Your tasks =
1) Using the email thread on a diff-format Wikipedia dump, explain in one or two sentences why the time estimate in the Summer of Research guide is prohibitive for Susan.
2) Answer these from the email thread on a diff-format Wikipedia dump, marking your answers the same way.
(a) What does Maximilian Klein use to calculate the diffs?
(b) On what date was Susan Biancani's message sent?
(c) Through what month and year does the available diff-format dataset run?
3) Does each statement below agree with the email thread on a diff-format Wikipedia dump? For each one, write yes or no and quote the words that decide it.
(a) Maximilian Klein calculates diffs from the entire database.
(b) Susan wants a dump from English Wikipedia.
(c) In the format Susan is looking for, each entry is the current state of the page.

Source text =
◆ ◆ ◆ ◆ ◆
Hi Susan,
Do you need the entire database diff'd? I.e. all edits ever. Or are you interested in
a particular subset of the diffs? It would help to know your purpose.
For instance I am interested in diffs around specific articles for specific dates to study
news events. So I calculate the diffs myself using python on page histories rather than
the entire database.
Maximilian Klein
Wikipedian in Residence, OCLC
+17074787023
________________________________
From: wiki-research-l-bounces(a)lists.wikimedia.org
<wiki-research-l-bounces(a)lists.wikimedia.org> on behalf of Susan Biancani
<inacnaib(a)gmail.com>
Sent: Thursday, October 03, 2013 10:06 PM
To: wiki-research-l(a)lists.wikimedia.org
Subject: [Wiki-research-l] diffdb formatted Wikipedia dump
I'm looking for a dump from English Wikipedia in diff format (i.e. each entry is the
text that was added/deleted since the last edit, rather than each entry is the current
state of the page).
The Summer of Research folks provided a handy guide to how to create such a dataset from
the standard complete dumps here:
http://meta.wikimedia.org/wiki/WSoR_datasets/revision_diff
But the time estimate they give is prohibitive for me (20-24 hours for each dump
file--there are currently 158--running on 24 cores). I'm a grad student in a social
science department, and don't have access to extensive computing power. I've been
paying out of pocket for AWS, but this would get expensive.
There is a diff-format dataset available, but only through April, 2011 (here:
http://dumps.wikimedia.org/other/diffdb/). I'd like to get a diff-format dataset for
January, 2010- March, 2013 (or, for everything up to March, 2013).
Does anyone know if such a dataset exists somewhere? Any leads or suggestions would be
much appreciated!
Susan
◆ ◆ ◆ ◆ ◆
Data section =
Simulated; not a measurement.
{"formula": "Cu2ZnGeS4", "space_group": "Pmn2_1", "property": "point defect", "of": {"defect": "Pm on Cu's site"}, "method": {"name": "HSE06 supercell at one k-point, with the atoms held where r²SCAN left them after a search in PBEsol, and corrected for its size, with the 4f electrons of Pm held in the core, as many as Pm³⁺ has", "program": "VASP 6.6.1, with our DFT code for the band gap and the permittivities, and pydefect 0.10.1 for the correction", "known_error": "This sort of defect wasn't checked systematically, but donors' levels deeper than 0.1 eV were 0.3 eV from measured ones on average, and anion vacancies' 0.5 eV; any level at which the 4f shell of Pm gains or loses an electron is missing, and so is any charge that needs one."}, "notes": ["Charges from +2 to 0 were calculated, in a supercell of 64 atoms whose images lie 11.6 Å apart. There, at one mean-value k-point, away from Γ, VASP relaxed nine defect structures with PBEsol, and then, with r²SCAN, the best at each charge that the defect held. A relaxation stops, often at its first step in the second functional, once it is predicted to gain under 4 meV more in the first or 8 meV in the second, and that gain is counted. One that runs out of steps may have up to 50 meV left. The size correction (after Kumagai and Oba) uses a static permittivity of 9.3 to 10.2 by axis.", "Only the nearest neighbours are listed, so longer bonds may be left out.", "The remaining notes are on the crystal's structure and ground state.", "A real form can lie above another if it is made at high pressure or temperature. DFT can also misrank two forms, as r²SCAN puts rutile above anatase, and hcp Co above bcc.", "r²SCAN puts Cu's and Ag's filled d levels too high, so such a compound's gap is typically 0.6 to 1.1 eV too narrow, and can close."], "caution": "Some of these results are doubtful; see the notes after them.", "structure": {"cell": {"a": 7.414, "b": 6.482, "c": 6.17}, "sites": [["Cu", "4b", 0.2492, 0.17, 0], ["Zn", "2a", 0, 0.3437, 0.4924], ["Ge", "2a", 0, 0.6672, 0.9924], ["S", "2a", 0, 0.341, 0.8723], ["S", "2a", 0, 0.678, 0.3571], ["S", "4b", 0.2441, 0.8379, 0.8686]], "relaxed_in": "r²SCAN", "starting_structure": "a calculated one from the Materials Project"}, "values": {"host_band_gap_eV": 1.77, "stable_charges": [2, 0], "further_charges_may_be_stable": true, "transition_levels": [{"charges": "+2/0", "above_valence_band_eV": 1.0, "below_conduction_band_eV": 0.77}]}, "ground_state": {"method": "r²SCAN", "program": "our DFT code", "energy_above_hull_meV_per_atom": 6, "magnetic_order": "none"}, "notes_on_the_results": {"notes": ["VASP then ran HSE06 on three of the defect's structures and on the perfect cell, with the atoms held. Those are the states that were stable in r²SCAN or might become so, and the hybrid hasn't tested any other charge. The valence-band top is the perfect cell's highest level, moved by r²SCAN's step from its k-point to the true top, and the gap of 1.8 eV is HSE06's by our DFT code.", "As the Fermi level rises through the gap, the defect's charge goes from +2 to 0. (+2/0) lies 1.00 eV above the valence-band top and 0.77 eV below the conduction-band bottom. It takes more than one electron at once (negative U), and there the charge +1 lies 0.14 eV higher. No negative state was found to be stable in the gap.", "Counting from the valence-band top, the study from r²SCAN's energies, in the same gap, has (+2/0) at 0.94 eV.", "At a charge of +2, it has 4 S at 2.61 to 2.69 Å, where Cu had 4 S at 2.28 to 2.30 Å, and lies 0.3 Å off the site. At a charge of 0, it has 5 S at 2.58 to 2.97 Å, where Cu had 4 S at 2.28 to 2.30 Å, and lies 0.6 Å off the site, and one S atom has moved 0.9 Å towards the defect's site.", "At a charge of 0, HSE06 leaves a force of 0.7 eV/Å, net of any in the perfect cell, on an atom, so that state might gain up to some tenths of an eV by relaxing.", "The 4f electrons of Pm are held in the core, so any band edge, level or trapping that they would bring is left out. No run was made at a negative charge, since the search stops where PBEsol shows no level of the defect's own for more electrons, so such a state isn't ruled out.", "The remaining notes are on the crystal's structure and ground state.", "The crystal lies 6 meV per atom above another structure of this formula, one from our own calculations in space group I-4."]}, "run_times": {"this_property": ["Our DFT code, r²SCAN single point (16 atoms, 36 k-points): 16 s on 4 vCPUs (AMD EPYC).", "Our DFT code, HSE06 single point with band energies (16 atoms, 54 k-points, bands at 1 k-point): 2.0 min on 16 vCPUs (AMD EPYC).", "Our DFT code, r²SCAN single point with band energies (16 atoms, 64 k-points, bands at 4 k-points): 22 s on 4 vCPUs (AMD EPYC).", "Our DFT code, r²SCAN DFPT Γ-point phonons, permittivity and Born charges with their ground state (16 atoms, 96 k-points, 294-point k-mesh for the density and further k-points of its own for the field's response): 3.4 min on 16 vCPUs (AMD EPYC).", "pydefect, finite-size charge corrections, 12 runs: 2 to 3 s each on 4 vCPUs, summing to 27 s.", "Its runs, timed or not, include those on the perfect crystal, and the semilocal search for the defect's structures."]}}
◆ ◆ ◆ ◆ ◆
Outputs by task =
1) The estimate is 20-24 hours for each dump file, with 158 files, running on 24 cores. Susan is a grad student in a social science department without access to extensive computing power, and paying out of pocket for AWS would get expensive.

2)
(a) Python, on page histories
(b) Thursday, October 3, 2013
(c) April 2011

3)
(a) No: "using python on page histories rather than the entire database"
(b) Yes: "I'm looking for a dump from English Wikipedia in diff format"
(c) No: "each entry is the text that was added/deleted since the last edit, rather than each entry is the current state of the page"